Copy each entry below exactly as it appears.

++++ Records

First-principles data

| Compound | Symmetry | System | Theory | Result | experiment |
|---|---|---|---|---|---|
| BiTiSbO₆ | P312 | - | vdW-DF-cx | mean atomic volume 13.1 Å³ per atom | - |
| Ba₂PI | R-3m | temperature: 300, bands: hse06, carriers: holes, doping: 19 | phonons at Γ and the response to a field (r2SCAN+rVV10) | static relative permittivity supplied to AMSET 11.8; effective polar-optical-phonon (POP) energy 23 meV | - |
| Cd₂SeS | P-4m2 | - | Slack's formula on r2SCAN's elastic constants | phonon thermal conductivity at room temperature (Slack model) 1.4 W m-1 K-1 | - |
| LiTaSF₄ | Imm2 | - | r2SCANh | net spin moment 0.00 Bohr magnetons per atom | - |
| Ga₃AlO₆ | Cm | - | HSE06, with r2SCAN's spin-orbit correction | computed photodiode Eg 4.61 eV | - |
| Na6LiSc14As7S14 | P-3 | (3-1-22) surface | r2SCAN+rVV10 | surface energy per unit area 0.69 J/m^2 | - |
| ThSi2 | I41/amd | spin-orbit: if heavy | Eliashberg theory (on r2SCAN's linear response, with PBEsol's spin-orbit correction) | coherence length ξ of the defect-free superconductor from r2SCAN, with any correction for spin-orbit interaction 120 nm; superconducting gap variation across the Fermi surface (r2SCAN, SOC-corrected where applicable) 28 %; λep⟨(ħω)²⟩ in r²SCAN, including any correction for spin–orbit coupling 422 meV² | - |
| Sr₃LuBi₃ | R3c | - | hybrid DFT (HSE06) | computed direct gap Eg^dir 1.09 eV | - |
| ScPt2Al | Fm-3m | - | r2SCAN, from the Fermi surface | average plasma frequency 6.54 eV | - |
| NiNbVO₆ | C2/m | - | DFT (r2SCAN) | computed energy band gap 1.81 eV | - |
| CaCu₂O₃ | Pmmn | - | HSE06, on the structure from r2SCAN+U+rVV10 | electronic part of the relative permittivity (εel) 4.75 | - |
| thortveitite-type Y₂Si₂O₇ | - | - | DFT (r2SCAN) | direction-averaged CLTE at room temperature (full QHA with r2SCAN) 1.7 ppm/K; fraction of the positive contribution to thermal expansion canceled by modes with negative Grüneisen parameters at room temperature (r2SCAN) 46 % | linear thermal expansion coefficient = 5.2 10⁻⁶/K (polycrystal, 295 to 1523 K, dilatometry up to 1250 °C) |
| Pt₆Si₅ (100) | P2₁/m | - | DFT (r2SCAN) | work function 4.60 eV | - |
| kyanite-type Al2GeO5 | P-1 | - | hybrid DFT (HSE06) | ΔEf -2.62 eV/atom | - |
| LiBO₂ | Pbcm | - | DFT (r2SCAN) | net spin moment 0.00 Bohr magnetons per atom | - |
| TiV₂O₆ | P4₂/mnm | - | r2SCAN+U | G 125 GPa; Young modulus 322 GPa | - |
| BaPb₂ | P6₃/mmc | - | DFT (r2SCAN) | net spin moment 0.00 Bohr magnetons per atom | - |
| GaAlO3 | P63/mmc | temperature: 300, grain: 20 | Boltzmann equation in PET-MAD, on a structure that the potential relaxed and DFT didn't | relative coherence contribution to the lattice thermal conductivity at room temperature (BTE, machine-learned potential) 5.10 %; relative weight of the four-phonon channel in the scattering of phonons that carry heat, from MLIP-based Boltzmann transport at room temperature 4.0 %; MLIP-BTE mean free path Λ50 at 50% thermal conductivity accumulation at room temperature 12.8 nm; aa component of the lattice thermal conductivity tensor at room temperature (phonon Boltzmann equation, ML interatomic potential) 11.03 W m-1 K-1; b-axis lattice thermal conductivity at room temperature (machine-learned interatomic potential, phonon BTE) 11.03 W m-1 K-1; phonon thermal conductivity along the c axis at room temperature from the BTE with an ML potential 10.69 W m-1 K-1 | - |
| Pd5Te4 | Pmm2 | - | DFT (r2SCAN) | mass density 8.35 g/cm3; energy relative to competing phases 107 meV atom⁻¹; atomisation energy per atom 3.57 eV/atom; N(EF) 0.83 per eV per atom | - |
| YBi3O6 | Ia-3 | - | DFT (r2SCAN) | mean atomic volume 16.5 Å³ per atom | - |
| MgZnBr₄ | I4₁cd | temperature: 300 | DFT (r2SCAN) | lattice thermal conductivity along the most conductive direction at room temperature (BTE, r2SCAN) 0.32 W m-1 K-1; Tr(κL)/3 of the isotopically pure material at room temperature (BTE, r2SCAN functional) 0.25 W m-1 K-1; τ_4ph⁻¹/τ_tot⁻¹ for heat-carrying modes (r2SCAN-BTE, T = 300 K) 20.9 %; κ-weighted median phonon MFP (r2SCAN, BTE, 300 K) 9.5 nm; κph,a (300 K, r2SCAN BTE) 0.22 W m-1 K-1; b-axis lattice thermal conductivity at room temperature from the Boltzmann transport equation with r2SCAN 0.22 W m-1 K-1 | - |
| LiBiSnTe3 | Imm2 | - | r2SCAN+rVV10 | mass density 6.57 g/cm3; atomisation energy per atom 3.01 eV/atom; N(EF) 0.032 per eV per atom | - |
| GeSiC₂ | P-4m2 | carriers: electrons | a model fitted to full electron-phonon transport (PBEsol, on bands fitted to HSE06's, with spin-orbit coupling) | peak directionally averaged thermoelectric power factor for electrons, predicted by a model fit to full matrix elements 61 μW/(cm K²) | - |
| In4GaN5 | Cmc21 | - | r2SCAN with the gap of HSE06, with independent particles | imaginary refractive index k of the film at 193 nm 1.23; 193 nm refractive index (RI) of the film 2.28 | - |
| Hf₃C (010) | Immm | - | r2SCAN+rVV10 | work function 3.61 eV | - |
| CdSb2 | Pna21 | temperature: 300 | DFT (r2SCAN) | lattice thermal conductivity along the c axis at room temperature (BTE, r2SCAN) 3.54 W m-1 K-1 | - |
| In2C3Te3 | P3m1 | - | hybrid DFT (HSE06) | computed energy band gap 0.11 eV | - |
| Nb₂V₃Ge | P6₃/mmc | - | DFT (r2SCAN) | G 68 GPa; Young modulus 183 GPa | - |
| BaSn4 | Cmcm | - | DFT (r2SCAN) | G 20 GPa; Young modulus 51 GPa | - |
| delafossite CuGaO₂ | R-3m | - | DFT (r2SCAN) | G 66 GPa; Young modulus 177 GPa | - |
| K₃BaTa₄O₁₂ | Im-3m | - | DFT (r2SCAN) | mass density 7.49 g/cm3; energy relative to competing phases 0 meV atom⁻¹; atomisation energy per atom 6.53 eV/atom; N(EF) 0.15 per eV per atom | - |
| Li3Ti5Co3Ni2Ge5 | I-4m2 | temperature: 600, bands: hse06, doping: 21 | Boltzmann transport at a constant relaxation time (r2SCAN's bands fitted to HSE06's, with spin-orbit coupling) | n-type Seebeck coefficient S (CRTA, n = 10²¹ cm⁻³, T = 600 K) -104 μV/K; m*_cond (n-type, n = 10²¹ cm⁻³, T = 600 K) 1.63 m0; Fermi surface complexity factor at an electron concentration of 10²¹ cm⁻³ and 600 K 1.2; maximum n-type power factor at 600 K (τ = 10 fs) 21.6 μW/(cm K²); (S²σ)_max for electron doping along the highest-PF axis (CRTA, τ = 10 fs, T = 600 K) 32.4 μW/(cm K²); n-type PF_best/PF_worst at 600 K and the optimal doping for the best axis 217.3 | - |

++++++++

◆ Written solution
First-principles data

| Compound | Symmetry | System | Theory | Result | experiment |
|---|---|---|---|---|---|
| BiTiSbO₆ | P312 | - | vdW-DF-cx | mean atomic volume 13.1 Å³ per atom | - |
| Ba₂PI | R-3m | temperature: 300, bands: hse06, carriers: holes, doping: 19 | phonons at Γ and the response to a field (r2SCAN+rVV10) | static relative permittivity supplied to AMSET 11.8; effective polar-optical-phonon (POP) energy 23 meV | - |
| Cd₂SeS | P-4m2 | - | Slack's formula on r2SCAN's elastic constants | phonon thermal conductivity at room temperature (Slack model) 1.4 W m-1 K-1 | - |
| LiTaSF₄ | Imm2 | - | r2SCANh | net spin moment 0.00 Bohr magnetons per atom | - |
| Ga₃AlO₆ | Cm | - | HSE06, with r2SCAN's spin-orbit correction | computed photodiode Eg 4.61 eV | - |
| Na6LiSc14As7S14 | P-3 | (3-1-22) surface | r2SCAN+rVV10 | surface energy per unit area 0.69 J/m^2 | - |
| ThSi2 | I41/amd | spin-orbit: if heavy | Eliashberg theory (on r2SCAN's linear response, with PBEsol's spin-orbit correction) | coherence length ξ of the defect-free superconductor from r2SCAN, with any correction for spin-orbit interaction 120 nm; superconducting gap variation across the Fermi surface (r2SCAN, SOC-corrected where applicable) 28 %; λep⟨(ħω)²⟩ in r²SCAN, including any correction for spin–orbit coupling 422 meV² | - |
| Sr₃LuBi₃ | R3c | - | hybrid DFT (HSE06) | computed direct gap Eg^dir 1.09 eV | - |
| ScPt2Al | Fm-3m | - | r2SCAN, from the Fermi surface | average plasma frequency 6.54 eV | - |
| NiNbVO₆ | C2/m | - | DFT (r2SCAN) | computed energy band gap 1.81 eV | - |
| CaCu₂O₃ | Pmmn | - | HSE06, on the structure from r2SCAN+U+rVV10 | electronic part of the relative permittivity (εel) 4.75 | - |
| thortveitite-type Y₂Si₂O₇ | - | - | DFT (r2SCAN) | direction-averaged CLTE at room temperature (full QHA with r2SCAN) 1.7 ppm/K; fraction of the positive contribution to thermal expansion canceled by modes with negative Grüneisen parameters at room temperature (r2SCAN) 46 % | linear thermal expansion coefficient = 5.2 10⁻⁶/K (polycrystal, 295 to 1523 K, dilatometry up to 1250 °C) |
| Pt₆Si₅ (100) | P2₁/m | - | DFT (r2SCAN) | work function 4.60 eV | - |
| kyanite-type Al2GeO5 | P-1 | - | hybrid DFT (HSE06) | ΔEf -2.62 eV/atom | - |
| LiBO₂ | Pbcm | - | DFT (r2SCAN) | net spin moment 0.00 Bohr magnetons per atom | - |
| TiV₂O₆ | P4₂/mnm | - | r2SCAN+U | G 125 GPa; Young modulus 322 GPa | - |
| BaPb₂ | P6₃/mmc | - | DFT (r2SCAN) | net spin moment 0.00 Bohr magnetons per atom | - |
| GaAlO3 | P63/mmc | temperature: 300, grain: 20 | Boltzmann equation in PET-MAD, on a structure that the potential relaxed and DFT didn't | relative coherence contribution to the lattice thermal conductivity at room temperature (BTE, machine-learned potential) 5.10 %; relative weight of the four-phonon channel in the scattering of phonons that carry heat, from MLIP-based Boltzmann transport at room temperature 4.0 %; MLIP-BTE mean free path Λ50 at 50% thermal conductivity accumulation at room temperature 12.8 nm; aa component of the lattice thermal conductivity tensor at room temperature (phonon Boltzmann equation, ML interatomic potential) 11.03 W m-1 K-1; b-axis lattice thermal conductivity at room temperature (machine-learned interatomic potential, phonon BTE) 11.03 W m-1 K-1; phonon thermal conductivity along the c axis at room temperature from the BTE with an ML potential 10.69 W m-1 K-1 | - |
| Pd5Te4 | Pmm2 | - | DFT (r2SCAN) | mass density 8.35 g/cm3; energy relative to competing phases 107 meV atom⁻¹; atomisation energy per atom 3.57 eV/atom; N(EF) 0.83 per eV per atom | - |
| YBi3O6 | Ia-3 | - | DFT (r2SCAN) | mean atomic volume 16.5 Å³ per atom | - |
| MgZnBr₄ | I4₁cd | temperature: 300 | DFT (r2SCAN) | lattice thermal conductivity along the most conductive direction at room temperature (BTE, r2SCAN) 0.32 W m-1 K-1; Tr(κL)/3 of the isotopically pure material at room temperature (BTE, r2SCAN functional) 0.25 W m-1 K-1; τ_4ph⁻¹/τ_tot⁻¹ for heat-carrying modes (r2SCAN-BTE, T = 300 K) 20.9 %; κ-weighted median phonon MFP (r2SCAN, BTE, 300 K) 9.5 nm; κph,a (300 K, r2SCAN BTE) 0.22 W m-1 K-1; b-axis lattice thermal conductivity at room temperature from the Boltzmann transport equation with r2SCAN 0.22 W m-1 K-1 | - |
| LiBiSnTe3 | Imm2 | - | r2SCAN+rVV10 | mass density 6.57 g/cm3; atomisation energy per atom 3.01 eV/atom; N(EF) 0.032 per eV per atom | - |
| GeSiC₂ | P-4m2 | carriers: electrons | a model fitted to full electron-phonon transport (PBEsol, on bands fitted to HSE06's, with spin-orbit coupling) | peak directionally averaged thermoelectric power factor for electrons, predicted by a model fit to full matrix elements 61 μW/(cm K²) | - |
| In4GaN5 | Cmc21 | - | r2SCAN with the gap of HSE06, with independent particles | imaginary refractive index k of the film at 193 nm 1.23; 193 nm refractive index (RI) of the film 2.28 | - |
| Hf₃C (010) | Immm | - | r2SCAN+rVV10 | work function 3.61 eV | - |
| CdSb2 | Pna21 | temperature: 300 | DFT (r2SCAN) | lattice thermal conductivity along the c axis at room temperature (BTE, r2SCAN) 3.54 W m-1 K-1 | - |
| In2C3Te3 | P3m1 | - | hybrid DFT (HSE06) | computed energy band gap 0.11 eV | - |
| Nb₂V₃Ge | P6₃/mmc | - | DFT (r2SCAN) | G 68 GPa; Young modulus 183 GPa | - |
| BaSn4 | Cmcm | - | DFT (r2SCAN) | G 20 GPa; Young modulus 51 GPa | - |
| delafossite CuGaO₂ | R-3m | - | DFT (r2SCAN) | G 66 GPa; Young modulus 177 GPa | - |
| K₃BaTa₄O₁₂ | Im-3m | - | DFT (r2SCAN) | mass density 7.49 g/cm3; energy relative to competing phases 0 meV atom⁻¹; atomisation energy per atom 6.53 eV/atom; N(EF) 0.15 per eV per atom | - |
| Li3Ti5Co3Ni2Ge5 | I-4m2 | temperature: 600, bands: hse06, doping: 21 | Boltzmann transport at a constant relaxation time (r2SCAN's bands fitted to HSE06's, with spin-orbit coupling) | n-type Seebeck coefficient S (CRTA, n = 10²¹ cm⁻³, T = 600 K) -104 μV/K; m*_cond (n-type, n = 10²¹ cm⁻³, T = 600 K) 1.63 m0; Fermi surface complexity factor at an electron concentration of 10²¹ cm⁻³ and 600 K 1.2; maximum n-type power factor at 600 K (τ = 10 fs) 21.6 μW/(cm K²); (S²σ)_max for electron doping along the highest-PF axis (CRTA, τ = 10 fs, T = 600 K) 32.4 μW/(cm K²); n-type PF_best/PF_worst at 600 K and the optimal doping for the best axis 217.3 | - |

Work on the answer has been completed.